Why vanilla ReLU cannot train at all.

adambielski / siamese-triplet

Siamese and triplet networks with online pair/triplet mining in PyTorch

BSD 3-Clause "New" or "Revised" License

3.11k stars 635 forks source link

Why vanilla ReLU cannot train at all. #17

Closed w-hc closed 6 years ago

w-hc commented 6 years ago

Hi I noticed that you used parametric ReLU for these experiments, and I tried replacing them with vanilla ReLU. It turns out that even for simple MNIST classification network, the training cannot progress at all. It is true that ReLU imposes the additional constraint that only the positive quadrant can be used, but still it surprises me that the training loss stays at 2.3, which means nothing.

Did you adopt PReLU as conscious choice and what was the rationale? Thank you so much.
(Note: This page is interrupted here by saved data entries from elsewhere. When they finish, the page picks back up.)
Compound; Symmetry; Theory; Calculated energy band gap [eV]
AlIn5P6; #156; r2SCAN+D3(BJ); 1.20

DFT results

- Co4Ni2Zn2C (P4/mmm): PBEsol+DMFT largest lasting moment of a d shell in the paramagnet 1.189 μB, largest instantaneous moment of a d shell 1.679 μB, mass enhancement of the quasiparticles 3.146
- CrPt3 (I4/mmm), Pt-site Co (Co_Pt) (site 1 of 2), 1 in every 24 substituted: PBEsol+DMFT largest lasting moment of a d shell in the paramagnet 3.407 μB, largest instantaneous moment of a d shell 3.683 μB
- ZrNb2Al (P4/mmm): PBEsol+DMFT largest lasting moment of a d shell in the paramagnet 0.139 μB, largest instantaneous moment of a d shell 1.737 μB
- FeCo2(001) (C2/m), slab thickness = 7.9 Å: PBEsol+DMFT largest lasting moment of a d shell in the paramagnet 2.285 μB, largest instantaneous moment of a d shell 2.611 μB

bare RuAl(110), Cl atom (bonded to Ru of the surface) of intact adsorbed SOCl2, coverage 1.00 per nm² / r2SCAN ΔSCF on r2SCAN+rVV10 geometries (remark: not checked against measurements; partly dissociated, with a bond stretched by over 18%; at best metastable, as a reacted form is lower) / Cl 2p3/2 binding energy shift relative to Cl bonded to S in gas-phase SOCl2 (work function of the adsorbate-free surface added): -3.91 eV / initial-state part of BE(Cl 2p3/2) + Φ(adsorbate-free surface) − BE(2p3/2 of S-bonded Cl in SOCl2 gas): -0.92 eV / final-state relaxation contribution to the Cl 2p3/2 chemical shift from chlorine bonded to sulfur in the free SOCl2 molecule, vacuum-referenced by adding the adsorbate-free surface's work function: -2.99 eV
isolated neutral B–Nb diatomic system, lowest-energy electronic state found / scalar-relativistic r2SCAN / energy of the next electron configuration found above the lowest at 1.3 Å separation: 0.33 eV / energy of the next electron configuration found above the lowest at 1.4 Å separation: 0.21 eV / energy of the next electron configuration found above the lowest at 1.5 Å separation: 0.28 eV / energy of the next electron configuration found above the lowest at 1.6 Å separation: 0.37 eV
a-HfO2 with an OH site density of 6.7 sites/nm², reaction [C6H6N]* + HfI4 → I* + [C6H6N]HfI3 at a full inhibitor layer of aniline (bound by aniline + OH* → C6H6N* + H2O; 4.2 per nm²), cell footprint 1.19 nm² / optB88-vdW//r2SCAN+rVV10 (remark: not checked against measurements; from a constrained structure, not a true saddle; one patch of a glass that a learned potential made) / ΔE‡ relative to the separated reactants: 0.79 eV / Ea from the adsorbed state: 1.52 eV
silicon-I, defect pair of Sn at a substitutional site and interstitial Si (Sn_Si–Si_i), overall spin moment 0 μB when the defect charge is +2, 1 μB when it is +1 / HISS (remark: one charge is never the lowest (negative U); the carrier changes its orbital on the way; such barriers missed their lab check, and real ones can be far lower) / Marcus barrier height for hole trapping at the defect with charge +1: 0.35 eV
Pt adatom on freestanding monolayer 1T-SnS2 / hybrid DFT (HSE06) (remark: the defect holds the carrier little better than the perfect sheet does; such values missed their lab check) / double donor level (+2/+1) above Ev: 0.00 eV / double donor level (+2/+1) below Ec: 2.52 eV / vacuum-referenced (+2/+1) charge transition level: -7.44 eV
the gas-phase dissociation InH2(NEtMe) → InH2 + NEtMe / B2GP-PLYP-D3(BJ)//ωB97X-D3(BJ) (remark: not checked against measurements) / bond dissociation energy at 0 K: 2.75 eV
AlN(0001), with NH2 on three in four of the top Al atoms and NH3 on the rest, reaction BuPO3H2 → PC4H10O3* + H* (BuPO3H2 = butylphosphonic acid), 1.00 nm² cell, gas at 10 Pa / transition-state theory on r2SCAN+rVV10 (remark: this method missed its lab check on sticking probabilities; no saddle was found; the polar slab has an unscreened field) / log10 of the site-normalized forward reaction rate in s⁻¹ at 250 °C, treating the reaction as irreversible: 4.3
MgSiO3 in the amorphous state, reaction Mg-O + H2O → Mg-OH + H-O of one molecule with one Mg-O bond, one Mg–O bond (1.91 Å, chosen for a low saddle-point energy), Mg under attack 5-fold coordinated by O, leaving O shared by 1 Si and 2 Mg at 88° and 170° to the bond / PBE0-D3(BJ) on r2SCAN+rVV10 geometries (remark: a learned potential made the glass; the attacked bond doesn't fully break) / calculated Eg (Γ point, TS): 6.38 eV / calculated Eg(Γ) of the product cell: 6.42 eV
amorphous InGaZnO4 quenched at 270 K/ps, In atom (bonded to 6 O at 2.02 to 2.30 Å), defect-free, melt-quenched sample 3 / DFT (r2SCAN) (remark: such values missed their lab check, which had only other elements; a learned potential made the glass; the sign means little, as η is near 1) / quadrupole coupling constant C_Q of ¹¹⁵In: 288 MHz / asymmetry parameter η of the electric field gradient tensor: 0.94
Br atom transfer from adsorbed SiBr2CH3 to the Si-terminated Mo3Si(110) surface, leaving SiBrCH3* / rev-vdW-DF2 (remark: this method missed its lab check) / activation energy from the adsorbed reactant: 0.21 eV
reaction Ir(acac)3(g) + 69/4 O2(g) → Ir(s) + 15 CO2(g) + 21/2 H2O(g), acac: acetylacetonate / r2SCAN+rVV10//rev-vdW-DF2 (remark: this method missed its lab check, putting depositions too far uphill) / reaction energy without zero-point or thermal corrections: -70.15 eV / free energy of reaction, ΔGr, at 200 °C and a partial pressure of 1 bar for each gas: -74.63 eV / free energy of reaction, ΔGr, at 300 °C and a partial pressure of 1 bar for each gas: -75.60 eV / free energy of reaction, ΔGr, at 400 °C and a partial pressure of 1 bar for each gas: -76.57 eV
SiH3 adsorbed on Ru(0001), with a full layer of H in fcc hollows, coverage 0.99 per nm², intact / r2SCAN+rVV10 (remark: a bond of the surface opens) / min. d(Si–Ru), adsorbate Si to surface Ru: 2.42 angstrom / min. d(Si–H), adsorbate Si to surface H: 1.71 angstrom / min. d(H–Ru), adsorbate H to surface Ru: 1.67 angstrom / maximum adsorption-induced Si–H bond length change: 0.222 angstrom
gas-phase reaction Zr(NMe2)3(NSi2H6) → Zr(NMe2)3 + NSi2H6, NSi2H6: disilylamido / a collision-limit estimate on ωB97M-V//PBE0-D3(BJ) (remark: not checked against measurements) / upper-bound log10 k(p→∞) at 200 °C, with k in s⁻¹: -32.3 / upper-bound log10 k(p→∞) at 300 °C, with k in s⁻¹: -23.3 / upper-bound log10 k(p→∞) at 400 °C, with k in s⁻¹: -16.9
TS3 for Si–N cleavage in Si(NHSiH3)F2-NHSiH3 (Si3N4 cluster model) by HF2⁻ in water, 3 further explicit waters, etchant at 1 mol/L, associative path; at this point: Si-F forms / ωB97M-V/SMD//B3LYP-D4 / Wiberg bond order (WBO) of the silicon–nitrogen bond to the leaving group: 0.73 / IAO partial charge of the central Si: 1.93 e / leaving-nitrogen IAO charge: -1.20 e / WBI of the forming Si–F bond: 0.09
4H-silicon carbide, defect pair of H at an interstitial site and N at an interstitial site (H_i–N_i), 4H polytype, charge +1, spin 1/2, about Cs symmetry, nucleus: Si with 1 N at 1.77 Å and 3 C at 1.82 to 1.88 Å, 1.77 Å from the atom with the most spin / DD-PBE0 on HSE06 geometries / net unpaired spin inside the atomic Voronoi polyhedron: 0.006 electrons
In-substituted SiGe (F-43m, 3.7% In occupancy on the Ge site, 8.7×10²⁰ cm⁻³), ordered alloy, periodically repeated neutral dopants, lattice constants fixed at the undoped r2SCAN values, no SOC / DFT (r2SCAN) (remark: not checked against measurements) / doped-to-undoped band velocity ratio at the Fermi surface, corrected for supercell band folding: 0.98 / unfolded spectral weight at the Fermi level: 79 % / indium admixture in the band at the Fermi energy: 9.5 % / percentage contribution of the replaced atom to the undoped band at the Fermi level: 2.2 %
a-Al2O3 with an OH site density of 7.2 sites/nm², reaction [C2F3O2]* + MoO2Cl2 → Cl* + [C2F3O2]MoO2Cl* at a full inhibitor layer of CF3COOH (bound by CF3COOH + OH* → C2O2F3* + H2O; 3.6 per nm²), cell footprint 1.11 nm² / optB88-vdW//r2SCAN+rVV10 (remark: not checked against measurements; a chelated product may be lower; one patch of a glass that a learned potential made; other bonds change too; the slab has a lower form) / energy change of reaction from isolated reactants to adsorbed products: 0.22 eV
YAl2 (space group Fd-3m), interstitial Al (Al_i) / r2SCAN + defect scattering theory (remark: not checked against measurements; a host atom left its site as it relaxed) / specific residual resistivity (dilute limit): 35.9 μΩ cm per at.%
free-standing HfO2 slab (parent phase: tetragonal P42/nmc, orientation: (101), cation layers: 6), indexed on a 3.6 × 3.6 × 5.2 Å cell, bare, doped with 1 Al for Hf and 1 F for O per 45 Å² cell, dopants in the second cation layer / one-shot HSE06 on r2SCAN+rVV10 orbitals and geometries (remark: the same calculation in r2SCAN+rVV10 missed its lab check; the doped film is only metastable; the doped film is only metastable with the dopants in the middle) / energy of segregation from the centre of the film (negative if exothermic): -0.503 eV per Al
B1-phase Al0.75Sc0.25N with Hf occupying 12.5% of the cation sites and 4.17% of the cation sites vacant for charge compensation, zero stress, one Al28Sc12Hf6N48 special quasirandom structure (SQS) / r2SCAN+rVV10 (remark: this method missed its lab check) / energy relative to the wurtzite phase: 52.6 meV per formula unit
CO adsorbed at the bare (010) face of β-Ga2O3, molecularly adsorbed at 0.73 per nm² / HSE06-D3//r2SCAN+rVV10 (remark: the surface is metastable, as it has a lower form; a bond of the surface opens) / energy of adsorption, negative when adsorption is favorable: -1.52 eV
amorphous indium gallium oxide with an atomic In:Ga ratio of 1:1, O atom (bonded to 1 In and 2 Ga; 3.32 Å from the defect) at interstitial H (charge +1; as a hydroxyl; nearest metals In at 2.7 Å, In at 2.7 Å, Ga at 2.8 Å, In at 2.8 Å and In at 2.9 Å) / LAK on r2SCAN geometries (remark: such values missed their lab check; a learned potential made the glass; includes a lasting rearrangement of the glass) / ¹⁷O quadrupole coupling C_Q (eQV_zz/h): 4.13 MHz
TaN (tantalum mononitride) (space group P-62m), fluorine trapped by the nitrogen vacancy, fluorine absorbed from gaseous F2 at a site bordered by 5 Ta, counting the cost of creating the vacancy by moving one N to its elemental phase / r2SCAN+rVV10 on rescaled r2SCAN geometries (remark: not checked against measurements) / energy of solution ΔE_sol (ZPE not included): 2.46 eV / solution energy with zero-point vibrational energy (ZPVE) evaluated at the r2SCAN level: 2.48 eV
polar o-phase of ZrO2 (space group Pca2_1) doped with Mo at 6.25% of cation sites and charge-balanced by vacancies on 3.12% of cation sites, zero external stress, single Zr29Mo2O64 SQS cell, concerted ferroelectric switching via tetragonal geometry / DFT (r2SCAN) (remark: the same calculation in r2SCAN+rVV10 missed its lab check; real films switch at far lower fields) / Ec (intrinsic, max. path slope, forward): 7.9 MV/cm / intrinsic coercive field from the maximum slope of the switching path, backward: 6.2 MV/cm
V_N near the Si3N4/Al0.25Ga0.75N interface on the polar faces of Al0.25Ga0.75N, Al0.25Ga0.75N side of interface 2, the N-face (000-1) of Al0.25Ga0.75N facing Si3N4, 3.3 Å in, 1 Al and 3 Ga neighbours / hybrid DFT (HSE06) (remark: one site in one model; this method missed its lab check) / Et − Ev (+1/-1), Al0.25Ga0.75N: 2.90 eV / conduction band minimum of Al0.25Ga0.75N minus the (+1/-1) charge transition level: 0.82 eV / (+1/-1) charge transition level above the VBM of amorphous Si3N4: 2.46 eV / trap depth below the conduction band of amorphous Si3N4, +1/-1 transition: 1.98 eV
Ni2Si (dinickel silicide) (space group Pnma), interstitial Si (Si_i), Si-Si split interstitial at an Si site, axis close to ⟨201⟩ / PBEsol + dilute-defect thermodynamics (remark: not checked against measurements) / effective formation energy at 300 °C in the stoichiometric crystal: 4.78 eV / effective defect formation energy E_f,eff from the local Arrhenius slope of concentration at 300 °C, off-stoichiometric with 0.2 at.% excess Ni: 5.39 eV / effective defect formation energy E_f,eff from the local Arrhenius slope of concentration at 300 °C, off-stoichiometric with 0.2 at.% excess Si: 3.19 eV
single Ag adatom on Ag(111) with the in-plane lattice expanded by 3% in both directions / DFT-PBEsol (remark: not checked against measurements) / adatom migration barrier for hopping in the most favorable direction: 0.074 eV
(101)-oriented α-cristobalite SiO2 with single ≡Si–OH groups at a surface concentration of 4.9 nm⁻², (dimethylamino)trimethylsilane adsorbed, cell footprint 1.63 nm² / optB88-vdW//r2SCAN+rVV10 (remark: not checked against measurements) / energy of molecular adsorption, with negative values meaning bound: -1.18 eV
hydroxylated m-ZrO2(-111) surface (4.5 bridging OH/nm²), reaction Ru(tmm)(CO)3 → Ru(tmm)(CO)2* + CO (Ru(tmm)(CO)3 = tricarbonyl(trimethylenemethane)ruthenium) at a full inhibitor layer of trimethoxy(propyl)silane (bound by Si(nPr)(OMe)3 + H* → SiC5H13O2* + CH4O; 2.3 per nm²), less one molecule per cell,, cell footprint 1.33 nm² / optB88-vdW//r2SCAN+rVV10 (remark: not checked against measurements) / ΔE‡ relative to the separated reactants: 0.57 eV / Ea from the adsorbed state: 1.80 eV / change in transition-state energy due to the inhibitor (inhibited − uninhibited, most favorable site on each): -0.06 eV / energy change of reaction from isolated reactants to adsorbed products: 0.59 eV / reaction energy between isolated reactants and isolated products: 0.59 eV
gaseous Zn(OEt)2, name: diethoxozinc / ωB97M-V without VV10//ωB97X-D3(BJ) (remark: not checked against measurements) / mean static electronic polarisability: 12.2 Å3
vapor-phase ligand metathesis of Si(CH3)4 with AlCl3 giving SiCl(CH3)3 and Al(CH3)Cl2 / ωB97M-V//ωB97X-D3(BJ) (remark: not checked against measurements) / 298 K activation enthalpy for the singlet channel measured from the separated-reactant asymptote: 99.7 kJ mol⁻¹
Al bearing 2 N(CH3)2 ligands, adsorbed on the mixed Al–Ir-terminated (110) facet of IrAl / optB88-vdW//rev-vdW-DF2 (remark: the same calculation in rev-vdW-DF2 missed its lab check) / E_form using solid Al and CH4, NH3 and H2 gases as references: 0.15 eV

adambielski commented 6 years ago

ReLU should work just as well. I chose PReLU because their outputs serve better for visualizations. And personally I like the idea of a learnable slope in the activation function (although various papers show it's not always better)

w-hc commented 6 years ago

But I tried replacing PReLU with ReLU, keeping the other config unchanged, and the training does not converge. The default setup seems reasonable though. It seems a little surprising.

adambielski commented 6 years ago

For training with ReLU, you need to initialize convolutional layers more carefully. E.g. you can use kaiming initialization with gain for ReLU nonlinearity. You can do it with these lines in initialization of EmbeddingNet:

for m in self.modules():
    if isinstance(m, nn.Conv2d):
        nn.init.kaiming_normal_(m.weight, mode='fan_out', nonlinearity='relu')

adambielski commented 6 years ago

@w-hc did you try training with this change?

w-hc commented 6 years ago

I will try in a minute. Sry.

w-hc commented 6 years ago

No it still does not work. The basic classification training loss gets stuck at 2.3 i.e. random guessing. I don't think initialization can play such a huge role. It might really have to do with the fact that the final output is in 2d and in this case throwing away 3/4 of the space is too difficult for the network.

update:

lowering the starting learning rate down to 1e-3 can help to make a pure ReLU network trainable. It still converges much lower compared to PReLU. I should have spent a little more time doing hyper-parameter searching. The embedding looks as expected: 10 beams squeezed in the first quadrant.
Using vanilla ReLU for all layers, and simply changing the nonlinear in classification net to a PReLU, with default initialization, would make the network converge faster and get good looking embeddings. Constraining them to a quadrant is really too difficult.